Problem : The coordinates of a particle moving in a plane are given by x = A cos(ωt) and y = B sin (ωt) where A, B (<A) and ω are positive constants. Investigate the nature of velocity and acceleration for this motion. Also, discuss the case for A = B and when "ω" is constant.

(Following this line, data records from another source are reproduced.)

Computed values

According to r²SCAN, copper dissolved at low concentration in cubic Laves phase TiCo₂ (remark: it replaces Ti) has a heat of solution at saturation of -0.10 eV and a change of volume of -3.2 Å³ per solute atom. At the r²SCAN level, a dilute Fe solute in La3V2N6 [I4/mmm] (remark: it replaces V) shows a heat of solution at saturation of 0.45 eV, a change of volume of 1.7 Å³ per solute atom and a solute moment of 3.2 μB.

DFT results

| compound | symmetry | case | method | remark | result | measured |
|---|---|---|---|---|---|---|
| Pt | Fm-3m | - | GFN1-xTB (tight binding) | - | atomic volume 17.3 Å³ per atom | volume = 15.09 Å³/atom (diffraction) |
| trigonal ScGa$_{3}$Al$_{2}$P$_{6}$ | P3m1, #156 | - | PBE | - | enthalpy of formation -0.58 eV per atom | - |
| monoclinic ZrTa$_{2}$SnS$_{8}$ | P2, #3 | - | rev-vdW-DF2 | - | enthalpy of formation -1.11 eV per atom | - |
| WMoTe4 | Pmmn | -1.5% uniaxial strain along [001] | rVV10 | - | maximum distance from Mo to its first-shell neighbors 2.765 Å; average transverse strain 0.314 % | - |
| CuPt-type InGaP$_{2}$ | - | biaxially strained by +3% in the (0001) plane, cell otherwise fixed | PBE+D3(BJ) | - | theoretical bandgap 0.40 eV | unstrained Ga0.5In0.5P (CuPt-ordered, R3m): band gap = 1.85 eV (298 K, ordered alloy, smallest gap observed) |
| GeSb$_{2}$Se$_{4}$ | - | two-dimensional structure | PBE | doubtful: the gap is so narrow that the bands may be crossed or inverted | theoretical direct gap E$_{g}$,dir 0.388 eV | - |
| Cd2Zn6S5Se3 | P3m1 | +1.5% biaxial strain in the (11-20) plane | PBE | - | average electron effective mass 0.12 mₑ | - |
| orthorhombic Fe$_{2}$NF$_{2}$Cl | Pmmm, #47 | - | PBEsol | not the ground state | near-Fermi-level density of states (DOS, window half-width ≈ 0.2 eV) 0.832 states/eV per atom; spin polarization near the Fermi level -26.27 %; maximum spin magnetic moment on a single atom 2.000 μ_B | - |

Calculated properties

With PBEsol, we obtain for TiIr (P4/mmm) (+3.6% shear strain between [001] and [100]) a N(E) within ~0.2 eV of E_F of 0.964 states/eV per atom, an average band velocity magnitude at E_F of 4.364 10⁵ m/s, a strain energy of 4.639 meV per atom and a shearing stress of 2.859 GPa.
Calculations on GaAs (P6_3/mmc, hexagonal) (with the lattice vectors of AlAs) with MS2 yield a N(E) within ~0.2 eV of E_F of 0.371 states/eV per atom and an average band velocity magnitude at E_F of 8.489 10⁵ m/s.
Calculations on Tl2VF4 (I4/mmm, tetragonal) ((110) biaxial strain, ε_∥ = -3%, ε_⊥ = 0) with r²SCAN yield a N(E) within ~0.2 eV of E_F of 0.137 states/eV per atom, a spin polarization around the Fermi energy of 76.18 %, a largest single-site spin moment (m_max) of 2.635 μB, a strain energy of 14.25 meV per atom and a mean in-plane stress (negative in compression) of -4.321 GPa.
With PBEsol, we obtain for Cu4Al (R-3m) (+1.8% shear strain between [0001] and [11-20]) a N(E) within ~0.2 eV of E_F of 0.323 states/eV per atom, a strain energy of 0.629 meV per atom and a shearing stress of 0.938 GPa.
With HISS+SOC, we obtain for Bi3PtNi (P2_1/m, monoclinic) (pressurized to 6 GPa) a N(E) within ~0.2 eV of E_F of 0.398 states/eV per atom.
Calculations on CdRh3La2 (R-3m, rhombohedral) (with the lattice vectors of La2Rh3Zn) with HSE06 yield a N(E) within ~0.2 eV of E_F of 0.360 states/eV per atom, a Voigt–Reuss–Hill shear modulus of 47.05 GPa, a Young's modulus (Voigt–Reuss–Hill average) of 127.1 GPa, an elastic modulus C11 of 194.7 GPa, an elastic modulus C12 of 74.14 GPa and an elastic modulus C13 of 128.0 GPa.
Calculations on CrV4 (R-3m, rhombohedral) (uniaxially strained by -3% along [0001], zero transverse strain) with LDA yield a N(E) within ~0.2 eV of E_F of 1.417 states/eV per atom.
With r2SCAN+D3(BJ), we obtain for V2PdSe6 (C2/m, monoclinic) a N(E) within ~0.2 eV of E_F of 0.651 states/eV per atom.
DFT results

Formula	Space group	Theory	Mean atomic volume [Å3/atom]	experiment
B2 AuZn	Pm-3m	PBE	16.2	volume 15.48 Å³/atom (diffraction)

First-principles data

Cu2Sr4O7 [Cmmm]
functional: r2SCAN meta-GGA
density: 4.56 g cm⁻³
formation energy ΔE_cp relative to the most competing phases: 123 meV per atom
cohesion energy: 4.76 eV per atom

zinc diarsenide [I4122]
functional: r2SCAN+rVV10
density: 5.65 g cm⁻³
formation energy ΔE_cp relative to the most competing phases: 66 meV per atom
cohesion energy: 2.73 eV per atom
observed: ZnAs2 (orthorhombic): density 5.08 g/cm³

Cd3Au3Y2 [R3m]
functional: r2SCAN meta-GGA
density: 10.82 g cm⁻³
formation energy ΔE_cp relative to the most competing phases: 18 meV per atom
cohesion energy: 3.33 eV per atom
electronic DOS g(E_F): 0.50 per eV per atom

Mg3Pt [P63cm]
functional: r2SCAN meta-GGA
density: 5.92 g cm⁻³
formation energy ΔE_cp relative to the most competing phases: -33 meV per atom
cohesion energy: 3.32 eV per atom
electronic DOS g(E_F): 0.46 per eV per atom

Formula & Symmetry & Method & Remark & Energy of mixing from SrGe2Br6 and SrGe2Cl6 in the C2/m structure [meV/atom] \\
\hline
SrGe$_2$BrCl$_5$ & Cm, #8 & r²SCAN+rVV10 & doubtful: the cell and its end members may not have kept one structure & -15.62 \\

Solution : We can investigate the motion as required if we know expressions of velocity and acceleration. Therefore, we need to determine velocity and acceleration. Since components of position are given, we can find components of velocity and acceleration by differentiating the expression with respect to time.

1: Velocity

The components of velocity in “x” and “y” directions are :

$$\begin{array}{l}\frac{đx}{đt}=v_x=-A\omega \sin \left(\omega t\right)\\ \frac{đy}{đt}=v_y=B\omega \cos \left(\omega t\right)\end{array}$$

The velocity of the particle is given by :

$$\begin{array}{l}\Rightarrow \mathbf{v}=\omega \{-A\sin (\omega t)\mathbf{i}+B\cos (\omega t\left)\mathbf{j}\right\}\end{array}$$

Evidently, magnitude and direction of the particle varies with time.

2: Acceleration

We find the components of acceleration by differentiating again, as :

$$\begin{array}{l}\frac{{đ}^{2}x}{đt^2}=a_x=-A{\omega }^2\cos \left(\omega t\right)\\ \frac{{đ}^{2}y}{đt^2}=a_y=-B{\omega }^2\sin \left(\omega t\right)\end{array}$$

Both “x” and “y” components of the acceleration are trigonometric functions. This means that acceleration varies in component direction. The net or resultant acceleration is :

$$\begin{array}{l}\Rightarrow \mathbf{a}=-{\omega }^2\left\{A\cos \right(\omega t)\mathbf{i}+B\sin (\omega t\left)\mathbf{j}\right\}\end{array}$$

3: When A = B and "ω" is constant

When A = B, the elliptical motion reduces to circular motion. Its path is given by the equation :

$$\begin{array}{l}\frac{x^2}{A^2}+\frac{y^2}{B^2}=1\end{array}$$

$$\begin{array}{l}\Rightarrow \frac{x^2}{A^2}+\frac{y^2}{A^2}=1\end{array}$$

$$\begin{array}{l}\Rightarrow x^2+y^2=A^2\end{array}$$

This is an equation of circle of radius “A”. The speed for this condition is given by :

$$\begin{array}{l}v=\surd \left\{A^2{\omega }^2{\sin }^2\right(\omega t)+A^2{\omega }^2{\cos }^2(\omega t\left)\right\}\\ v=A\omega \end{array}$$

Thus, speed becomes a constant for circular motion, when ω = constant.

The magnitude of acceleration is :

$$\begin{array}{l}a={\omega }^2\surd \left\{A^2{\sin }^2\right(\omega t)+A^2{\cos }^2(\omega t\left)\right\}\\ a=A{\omega }^2\end{array}$$

Thus, acceleration becomes a constant for circular motion, when ω = constant.